The price of anything is the amount of life you exchange for it. -Thoreau
How true eh?
Yet another one that’s been on my mind a lot lately. What am I willing to exchange my life for?
To me, this shows up significantly in two different ways. One is how much of my soul (my core beliefs, desires, identity) am I exchanging for it? Is this going against some deep sense of self I have and what will be the cost to giving that up? Am I willing to pay that price? Is this worth more to me than what I am giving up?
Some of these questions are subtle and hard to answer.
But they are important, too.
This is one of the reasons, many years ago, I walked away from my Wall Street job. I wanted to make sure that if I was working 100 hours a week, it was for a cause I really believed in. That wasn’t the case with the job I had then. I felt like I couldn’t look my future kids in the eye and tell them I had to work when I was doing that kind of work. I respect other people’s choices, but it wasn’t a right fit for me. (I left that job to do Teach For America, I felt that, there, I was serving a much more needed and important role. That didn’t pan out for other reasons but I still don’t regret my choice at all. I still believe there’s a cost to doing something that’s really not aligned with who you are and what matters to you.)
The second way this quote speaks to me is more easy to visualize and define: The time you spend on doing activity X is time taken away from being able to do Y. It’s always like that. More than money, time is the one resource that runs out no matter what. We all get the same amount of it each day and none of us gets to save any of the minutes up. So we get it, and we use it. One way or another.

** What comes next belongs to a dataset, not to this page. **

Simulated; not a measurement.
{"formula": "LiC2O2", "space_group": "C2/m", "property": "electric field gradients and quadrupole couplings", "method": {"name": "r²SCAN", "program": "dft", "known_error": "In our tests on 74 crystals, 83 quadrupole couplings of various elements lay typically 10% from the measured ones, and within 25% four times in five, though small ones can be far off."}, "notes": ["The gradients are for atoms at rest. Vzz is the tensor's principal value of largest size. A coupling is the size of eQVzz/h, for the isotope's tabulated quadrupole moment Q (Stone, IAEA, INDC(NDS)-0833, 2021). A site's number counts its element's sites in the structure's order.", "The remaining notes are on the crystal's structure and ground state.", "The gap in r²SCAN is typically 20 to 30% too narrow, by our tests."], "structure": {"cell": {"a": 7.126, "b": 9.53, "c": 3.294, "beta": 101.2}, "sites": [["Li", "4g", 0, 0.1459, 0], ["C", "4h", 0, 0.3914, 0.5], ["C", "4i", 0.3603, 0, 0.334], ["O", "4h", 0, 0.2597, 0.5], ["O", "4i", 0.1925, 0, 0.1342]], "relaxed_in": "r²SCAN", "starting_structure": "a calculated one from the Materials Project"}, "values": {"sites": {"Li": {"Vzz_1e21_V_per_m2": -0.033, "asymmetry": 0.16, "Vzz_axis": "at 48° to its shortest bond (to O)", "isotope": "7Li", "quadrupole_coupling_size_MHz": 0.032, "highest_NQR_line_MHz": 0.016}, "C1": {"Vzz_1e21_V_per_m2": 3.73, "asymmetry": 0.52}, "C2": {"Vzz_1e21_V_per_m2": 3.55, "asymmetry": 0.5}, "O1": {"Vzz_1e21_V_per_m2": -13.6, "asymmetry": 0.59, "isotope": "17O", "quadrupole_coupling_size_MHz": 8.4, "highest_NQR_line_MHz": 2.38}, "O2": {"Vzz_1e21_V_per_m2": -12.4, "asymmetry": 0.69, "isotope": "17O", "quadrupole_coupling_size_MHz": 7.68, "highest_NQR_line_MHz": 2.14}}}, "ground_state": {"method": "r²SCAN", "program": "dft", "energy_above_hull_meV_per_atom": 294, "magnetic_order": "none"}, "run_times": {"this_property": ["r²SCAN single point with electric field gradients (10 atoms, 384 k-points): 10 s on 4 vCPUs (AMD EPYC)."]}}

I feel like a lot of my choices would be better served if I kept asking myself, what am i exchanging for this? For this hour of TV I watch, for the trip I am taking, for learning lettering, for listening to a book. Even for the activities I like doing, they still mean that I can’t do something else. My self-induced todo list can sometimes get in the way, too. And it’s important to always ask what I am exchanging.
We often think about “what am I getting?” but not as often about “What am I giving up?”
In coaching, one of the exercises I do with my clients is “what are you saying no to?” So when you say Yes to watching TV, what are you saying No to? (like getting more sleep, reading a book, talking with hubby, etc.) When we’re clearer about what we’re exchanging, we can make better informed choices.